Every line of the data is to be transcribed as it stands.
-=-=-
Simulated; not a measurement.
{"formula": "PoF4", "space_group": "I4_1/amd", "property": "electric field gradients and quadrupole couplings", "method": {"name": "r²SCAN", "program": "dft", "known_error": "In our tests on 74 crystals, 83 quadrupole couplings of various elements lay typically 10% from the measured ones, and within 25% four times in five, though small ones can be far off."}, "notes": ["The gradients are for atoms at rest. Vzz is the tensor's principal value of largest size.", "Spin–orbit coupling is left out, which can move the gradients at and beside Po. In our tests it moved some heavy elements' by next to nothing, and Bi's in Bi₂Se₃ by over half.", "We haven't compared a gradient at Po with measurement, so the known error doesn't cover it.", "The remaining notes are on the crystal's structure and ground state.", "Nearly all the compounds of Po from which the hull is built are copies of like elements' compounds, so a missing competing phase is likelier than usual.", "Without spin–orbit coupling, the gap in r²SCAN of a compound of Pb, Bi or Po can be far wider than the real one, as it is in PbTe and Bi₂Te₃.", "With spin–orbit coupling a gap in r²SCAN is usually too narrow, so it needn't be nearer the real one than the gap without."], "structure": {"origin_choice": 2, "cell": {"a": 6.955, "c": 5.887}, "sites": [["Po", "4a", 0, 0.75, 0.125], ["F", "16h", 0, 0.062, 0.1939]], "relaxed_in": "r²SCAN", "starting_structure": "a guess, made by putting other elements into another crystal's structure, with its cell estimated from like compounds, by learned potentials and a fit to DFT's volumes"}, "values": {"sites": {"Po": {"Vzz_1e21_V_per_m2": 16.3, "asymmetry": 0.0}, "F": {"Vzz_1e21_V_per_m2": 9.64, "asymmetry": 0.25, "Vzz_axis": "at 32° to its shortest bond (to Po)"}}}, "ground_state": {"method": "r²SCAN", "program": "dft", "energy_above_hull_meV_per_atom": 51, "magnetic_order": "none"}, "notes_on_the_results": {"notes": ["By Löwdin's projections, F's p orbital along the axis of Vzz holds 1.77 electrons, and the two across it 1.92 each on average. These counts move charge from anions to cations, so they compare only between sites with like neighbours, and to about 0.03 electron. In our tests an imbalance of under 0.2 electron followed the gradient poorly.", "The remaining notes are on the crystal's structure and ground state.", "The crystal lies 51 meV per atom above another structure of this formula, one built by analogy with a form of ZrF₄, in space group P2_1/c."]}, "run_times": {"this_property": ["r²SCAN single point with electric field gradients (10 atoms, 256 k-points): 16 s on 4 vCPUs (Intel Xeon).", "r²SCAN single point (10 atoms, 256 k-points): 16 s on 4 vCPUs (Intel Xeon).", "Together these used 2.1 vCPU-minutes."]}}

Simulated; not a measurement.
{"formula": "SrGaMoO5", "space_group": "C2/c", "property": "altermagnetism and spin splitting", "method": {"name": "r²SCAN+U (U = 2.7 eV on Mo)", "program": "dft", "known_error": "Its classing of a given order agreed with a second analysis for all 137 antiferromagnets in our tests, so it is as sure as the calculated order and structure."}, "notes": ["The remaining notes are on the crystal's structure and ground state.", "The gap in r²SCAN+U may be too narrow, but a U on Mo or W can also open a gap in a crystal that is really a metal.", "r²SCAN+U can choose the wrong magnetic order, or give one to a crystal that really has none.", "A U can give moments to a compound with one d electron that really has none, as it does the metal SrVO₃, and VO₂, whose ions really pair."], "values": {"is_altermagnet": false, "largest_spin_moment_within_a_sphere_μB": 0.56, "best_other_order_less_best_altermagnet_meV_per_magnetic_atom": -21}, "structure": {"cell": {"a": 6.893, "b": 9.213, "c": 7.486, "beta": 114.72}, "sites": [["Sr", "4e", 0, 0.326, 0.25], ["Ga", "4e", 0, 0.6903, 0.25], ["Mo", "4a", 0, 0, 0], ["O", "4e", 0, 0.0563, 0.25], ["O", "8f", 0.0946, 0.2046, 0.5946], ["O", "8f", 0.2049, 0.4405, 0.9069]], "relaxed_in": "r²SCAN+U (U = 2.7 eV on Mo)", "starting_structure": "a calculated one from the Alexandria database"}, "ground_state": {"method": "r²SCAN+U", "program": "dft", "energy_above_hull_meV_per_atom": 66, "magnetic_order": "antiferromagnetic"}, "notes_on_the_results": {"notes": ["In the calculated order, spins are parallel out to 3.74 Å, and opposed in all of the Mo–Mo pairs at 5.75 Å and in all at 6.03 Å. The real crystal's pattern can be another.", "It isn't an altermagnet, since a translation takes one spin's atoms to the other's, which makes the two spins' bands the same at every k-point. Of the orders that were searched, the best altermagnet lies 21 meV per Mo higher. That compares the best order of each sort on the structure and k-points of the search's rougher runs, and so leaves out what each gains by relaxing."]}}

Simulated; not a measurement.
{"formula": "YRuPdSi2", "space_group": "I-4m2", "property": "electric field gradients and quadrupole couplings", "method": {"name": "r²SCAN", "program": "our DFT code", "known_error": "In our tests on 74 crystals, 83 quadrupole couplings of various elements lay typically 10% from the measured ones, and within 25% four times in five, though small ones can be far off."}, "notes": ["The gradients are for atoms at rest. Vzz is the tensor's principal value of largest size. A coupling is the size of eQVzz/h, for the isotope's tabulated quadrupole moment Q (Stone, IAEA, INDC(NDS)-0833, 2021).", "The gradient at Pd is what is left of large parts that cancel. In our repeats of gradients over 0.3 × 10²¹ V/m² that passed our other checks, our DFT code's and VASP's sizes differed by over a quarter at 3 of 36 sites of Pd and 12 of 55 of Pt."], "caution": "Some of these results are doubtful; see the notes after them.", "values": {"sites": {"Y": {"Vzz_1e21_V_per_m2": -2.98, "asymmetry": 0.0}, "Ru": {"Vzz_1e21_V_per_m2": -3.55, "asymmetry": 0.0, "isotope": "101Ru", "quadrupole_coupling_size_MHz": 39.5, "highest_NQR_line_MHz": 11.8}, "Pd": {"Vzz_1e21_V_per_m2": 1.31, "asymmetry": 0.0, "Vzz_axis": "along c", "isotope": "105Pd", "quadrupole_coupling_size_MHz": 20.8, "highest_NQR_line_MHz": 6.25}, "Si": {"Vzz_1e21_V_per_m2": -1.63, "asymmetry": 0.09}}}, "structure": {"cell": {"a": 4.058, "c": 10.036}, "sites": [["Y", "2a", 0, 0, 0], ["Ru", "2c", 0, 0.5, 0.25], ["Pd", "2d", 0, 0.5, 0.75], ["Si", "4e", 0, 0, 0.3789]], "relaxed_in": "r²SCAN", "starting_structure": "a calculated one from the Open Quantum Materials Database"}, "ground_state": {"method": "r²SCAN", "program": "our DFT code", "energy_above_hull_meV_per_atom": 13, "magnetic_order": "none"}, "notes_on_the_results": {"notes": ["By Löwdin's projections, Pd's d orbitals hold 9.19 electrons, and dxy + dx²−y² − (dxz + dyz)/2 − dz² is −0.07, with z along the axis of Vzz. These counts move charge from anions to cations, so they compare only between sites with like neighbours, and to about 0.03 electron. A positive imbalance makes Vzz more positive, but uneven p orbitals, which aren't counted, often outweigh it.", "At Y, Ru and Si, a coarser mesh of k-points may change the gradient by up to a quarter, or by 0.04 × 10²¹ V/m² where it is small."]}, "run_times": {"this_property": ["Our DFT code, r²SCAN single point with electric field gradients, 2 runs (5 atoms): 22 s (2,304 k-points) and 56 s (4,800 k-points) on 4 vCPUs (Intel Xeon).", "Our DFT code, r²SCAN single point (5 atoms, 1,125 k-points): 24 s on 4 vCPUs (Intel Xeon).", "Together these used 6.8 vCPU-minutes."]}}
-=-=-
=== Written solution ===
Simulated; not a measurement.
{"formula": "PoF4", "space_group": "I4_1/amd", "property": "electric field gradients and quadrupole couplings", "method": {"name": "r²SCAN", "program": "dft", "known_error": "In our tests on 74 crystals, 83 quadrupole couplings of various elements lay typically 10% from the measured ones, and within 25% four times in five, though small ones can be far off."}, "notes": ["The gradients are for atoms at rest. Vzz is the tensor's principal value of largest size.", "Spin–orbit coupling is left out, which can move the gradients at and beside Po. In our tests it moved some heavy elements' by next to nothing, and Bi's in Bi₂Se₃ by over half.", "We haven't compared a gradient at Po with measurement, so the known error doesn't cover it.", "The remaining notes are on the crystal's structure and ground state.", "Nearly all the compounds of Po from which the hull is built are copies of like elements' compounds, so a missing competing phase is likelier than usual.", "Without spin–orbit coupling, the gap in r²SCAN of a compound of Pb, Bi or Po can be far wider than the real one, as it is in PbTe and Bi₂Te₃.", "With spin–orbit coupling a gap in r²SCAN is usually too narrow, so it needn't be nearer the real one than the gap without."], "structure": {"origin_choice": 2, "cell": {"a": 6.955, "c": 5.887}, "sites": [["Po", "4a", 0, 0.75, 0.125], ["F", "16h", 0, 0.062, 0.1939]], "relaxed_in": "r²SCAN", "starting_structure": "a guess, made by putting other elements into another crystal's structure, with its cell estimated from like compounds, by learned potentials and a fit to DFT's volumes"}, "values": {"sites": {"Po": {"Vzz_1e21_V_per_m2": 16.3, "asymmetry": 0.0}, "F": {"Vzz_1e21_V_per_m2": 9.64, "asymmetry": 0.25, "Vzz_axis": "at 32° to its shortest bond (to Po)"}}}, "ground_state": {"method": "r²SCAN", "program": "dft", "energy_above_hull_meV_per_atom": 51, "magnetic_order": "none"}, "notes_on_the_results": {"notes": ["By Löwdin's projections, F's p orbital along the axis of Vzz holds 1.77 electrons, and the two across it 1.92 each on average. These counts move charge from anions to cations, so they compare only between sites with like neighbours, and to about 0.03 electron. In our tests an imbalance of under 0.2 electron followed the gradient poorly.", "The remaining notes are on the crystal's structure and ground state.", "The crystal lies 51 meV per atom above another structure of this formula, one built by analogy with a form of ZrF₄, in space group P2_1/c."]}, "run_times": {"this_property": ["r²SCAN single point with electric field gradients (10 atoms, 256 k-points): 16 s on 4 vCPUs (Intel Xeon).", "r²SCAN single point (10 atoms, 256 k-points): 16 s on 4 vCPUs (Intel Xeon).", "Together these used 2.1 vCPU-minutes."]}}

Simulated; not a measurement.
{"formula": "SrGaMoO5", "space_group": "C2/c", "property": "altermagnetism and spin splitting", "method": {"name": "r²SCAN+U (U = 2.7 eV on Mo)", "program": "dft", "known_error": "Its classing of a given order agreed with a second analysis for all 137 antiferromagnets in our tests, so it is as sure as the calculated order and structure."}, "notes": ["The remaining notes are on the crystal's structure and ground state.", "The gap in r²SCAN+U may be too narrow, but a U on Mo or W can also open a gap in a crystal that is really a metal.", "r²SCAN+U can choose the wrong magnetic order, or give one to a crystal that really has none.", "A U can give moments to a compound with one d electron that really has none, as it does the metal SrVO₃, and VO₂, whose ions really pair."], "values": {"is_altermagnet": false, "largest_spin_moment_within_a_sphere_μB": 0.56, "best_other_order_less_best_altermagnet_meV_per_magnetic_atom": -21}, "structure": {"cell": {"a": 6.893, "b": 9.213, "c": 7.486, "beta": 114.72}, "sites": [["Sr", "4e", 0, 0.326, 0.25], ["Ga", "4e", 0, 0.6903, 0.25], ["Mo", "4a", 0, 0, 0], ["O", "4e", 0, 0.0563, 0.25], ["O", "8f", 0.0946, 0.2046, 0.5946], ["O", "8f", 0.2049, 0.4405, 0.9069]], "relaxed_in": "r²SCAN+U (U = 2.7 eV on Mo)", "starting_structure": "a calculated one from the Alexandria database"}, "ground_state": {"method": "r²SCAN+U", "program": "dft", "energy_above_hull_meV_per_atom": 66, "magnetic_order": "antiferromagnetic"}, "notes_on_the_results": {"notes": ["In the calculated order, spins are parallel out to 3.74 Å, and opposed in all of the Mo–Mo pairs at 5.75 Å and in all at 6.03 Å. The real crystal's pattern can be another.", "It isn't an altermagnet, since a translation takes one spin's atoms to the other's, which makes the two spins' bands the same at every k-point. Of the orders that were searched, the best altermagnet lies 21 meV per Mo higher. That compares the best order of each sort on the structure and k-points of the search's rougher runs, and so leaves out what each gains by relaxing."]}}

Simulated; not a measurement.
{"formula": "YRuPdSi2", "space_group": "I-4m2", "property": "electric field gradients and quadrupole couplings", "method": {"name": "r²SCAN", "program": "our DFT code", "known_error": "In our tests on 74 crystals, 83 quadrupole couplings of various elements lay typically 10% from the measured ones, and within 25% four times in five, though small ones can be far off."}, "notes": ["The gradients are for atoms at rest. Vzz is the tensor's principal value of largest size. A coupling is the size of eQVzz/h, for the isotope's tabulated quadrupole moment Q (Stone, IAEA, INDC(NDS)-0833, 2021).", "The gradient at Pd is what is left of large parts that cancel. In our repeats of gradients over 0.3 × 10²¹ V/m² that passed our other checks, our DFT code's and VASP's sizes differed by over a quarter at 3 of 36 sites of Pd and 12 of 55 of Pt."], "caution": "Some of these results are doubtful; see the notes after them.", "values": {"sites": {"Y": {"Vzz_1e21_V_per_m2": -2.98, "asymmetry": 0.0}, "Ru": {"Vzz_1e21_V_per_m2": -3.55, "asymmetry": 0.0, "isotope": "101Ru", "quadrupole_coupling_size_MHz": 39.5, "highest_NQR_line_MHz": 11.8}, "Pd": {"Vzz_1e21_V_per_m2": 1.31, "asymmetry": 0.0, "Vzz_axis": "along c", "isotope": "105Pd", "quadrupole_coupling_size_MHz": 20.8, "highest_NQR_line_MHz": 6.25}, "Si": {"Vzz_1e21_V_per_m2": -1.63, "asymmetry": 0.09}}}, "structure": {"cell": {"a": 4.058, "c": 10.036}, "sites": [["Y", "2a", 0, 0, 0], ["Ru", "2c", 0, 0.5, 0.25], ["Pd", "2d", 0, 0.5, 0.75], ["Si", "4e", 0, 0, 0.3789]], "relaxed_in": "r²SCAN", "starting_structure": "a calculated one from the Open Quantum Materials Database"}, "ground_state": {"method": "r²SCAN", "program": "our DFT code", "energy_above_hull_meV_per_atom": 13, "magnetic_order": "none"}, "notes_on_the_results": {"notes": ["By Löwdin's projections, Pd's d orbitals hold 9.19 electrons, and dxy + dx²−y² − (dxz + dyz)/2 − dz² is −0.07, with z along the axis of Vzz. These counts move charge from anions to cations, so they compare only between sites with like neighbours, and to about 0.03 electron. A positive imbalance makes Vzz more positive, but uneven p orbitals, which aren't counted, often outweigh it.", "At Y, Ru and Si, a coarser mesh of k-points may change the gradient by up to a quarter, or by 0.04 × 10²¹ V/m² where it is small."]}, "run_times": {"this_property": ["Our DFT code, r²SCAN single point with electric field gradients, 2 runs (5 atoms): 22 s (2,304 k-points) and 56 s (4,800 k-points) on 4 vCPUs (Intel Xeon).", "Our DFT code, r²SCAN single point (5 atoms, 1,125 k-points): 24 s on 4 vCPUs (Intel Xeon).", "Together these used 6.8 vCPU-minutes."]}}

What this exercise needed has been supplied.